Workplace Office Makeover: Updated ideas, trends
There is no cookie cutter solution to furnishing an office.
Every company and office space is different, according to Mike Warren, workplace culture consultant for Rieke Office Interiors (ROI) of Elgin. So choosing furniture needs to be done on a case-by-case basis.
But there are some trends that should be kept in mind.
"Most businesses today want to provide team members with a combination of collaborative space and quiet work stations," Warren said. "Those work spaces now feature flat panel monitors and multiple screens. So, instead of the old work surfaces that were 30 to 36 inches deep, we design them to be, on average, 20 to 24 inches deep with monitor arms that can be moved around at will and can accommodate laptops and iPads."
Communication is also taken into consideration.
"The walls around individual spaces have also changed. They are now an average of 48 inches high instead of the old 66 to 72 inches high because today it is important to be able to stand up and collaborate with your neighbor," he continued.
And private offices are not disappearing as quickly as you might think, Warren stated. "Most small and medium-sized companies still have them and if they don't, they are replacing those offices with private rooms for sensitive phone calls and small meeting rooms where employees can meet with vendors and customers.
No matter the type of work they are doing, today's workers know that it is healthier to stand up at least part of each day. So companies are incorporating many more standing workspaces, Warren said. And those who can, are offering employees powered work spaces which move up and down, depending on whether the worker wants to sit or stand at any given time.
"The most cost-effective way to offer this to employees is to create a flat surface on top of a divider that can double as a work space," he stated.
Many firms are also changing the look of their break rooms, choosing to pursue the look of a Panera or Starbuck's with soft seating areas and standing height pub tables to give employees a choice when they enjoy their lunch or break.

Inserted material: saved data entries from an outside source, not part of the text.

Calculated properties

When rhombohedral K2O6TeTi (R3, #146) is calculated with HSE06, the theoretical min. direct gap is 4.23 eV, the theoretical electronic band gap Eg with SOC included is 4.19 eV, the density is 3.93 g/cc and the formation energy with respect to competing phases is -10 meV atom⁻¹.

When trigonal Ca2Sb2Sr (P-3m1, #164) is calculated with HSEsol, the theoretical min. direct gap is 2.37 eV, the density is 3.86 g/cc and the formation energy with respect to competing phases is -11 meV atom⁻¹.

We ran HSE06 on triclinic Au2F8Sn (P-1, #2) and found that its theoretical min. direct gap is 3.14 eV.

When monoclinic LiNaO2Zn (C2/m, #12) is calculated with HSE06, the theoretical min. direct gap is 3.66 eV.

When monoclinic HgNa2SiTe4 (C2, #5) is calculated with HSE06, the theoretical min. direct gap is 2.15 eV and the theoretical electronic band gap Eg with SOC included is 1.90 eV.

When zincblende BeO is calculated with HSE06, the theoretical min. direct gap is 9.52 eV. When BeO (P63mc) is measured, the band gap is 10.6 eV.

We ran HSE06 on pyrochlore O7Ti2Tm2 (remark: 4f levels left out) and found that its theoretical min. direct gap is 4.42 eV.

When orthorhombic C3N3NaO (Pbca, #61) is calculated with HSE06, the theoretical min. direct gap is 3.70 eV.

When orthorhombic PaRb3Se4 (Cmmm, #65) is calculated with r²SCAN+rVV10, the theoretical min. direct gap is 1.46 eV.

When TiGeO4 (I41md) is calculated with HSE06, the theoretical min. direct gap is 3.16 eV and the theoretical electronic band gap Eg with SOC included is 3.16 eV.

When rhombohedral AlAsO3 (R-3, #148) is calculated with HSE06, the theoretical min. direct gap is 5.73 eV.

We ran HSE06 on AlO3Y perovskite and found that its theoretical min. direct gap is 7.37 eV.

We ran HSE06 on rhombohedral O12Tl6W (R-3, #148) and found that its theoretical min. direct gap is 1.42 eV.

"In a large office, however, team members may not want to walk all the way to the break room for a quick snack or drink. Today's equivalent of the old water cooler where employees met and socialized for years is now being replaced by a small area within the collaborative work area where they can find a small refrigerator filled with beverages, a coffee machine and even dispensers for cereal and candy," Warren said.
The board room in most companies is also in transition because companies can't afford to devote a large room to a group that seldom meets, according to Warren.
"Today these rooms are doubling as training or collaboration rooms and are also used for meetings with clients. They often feature soft seating for collaboration and segmented tables that can be reconfigured for different needs from classroom-style training sessions to small group collaboration to large, formal meetings.
"To meet these multiple purposes, these large meeting rooms now often include white board tables, televisions and technology, as well as white boards and chalk boards, on the walls," he continued.
Even the reception area of companies is being re-imagined.
"The person who is greeting people generally has other jobs, too, so their workspace must be able to accommodate multiple roles like processing payables or sorting mail," Warren explained. "But if there is no one actually sitting at the door, many companies are choosing a kiosk approach featuring technology which allows visitors to interact with the people inside."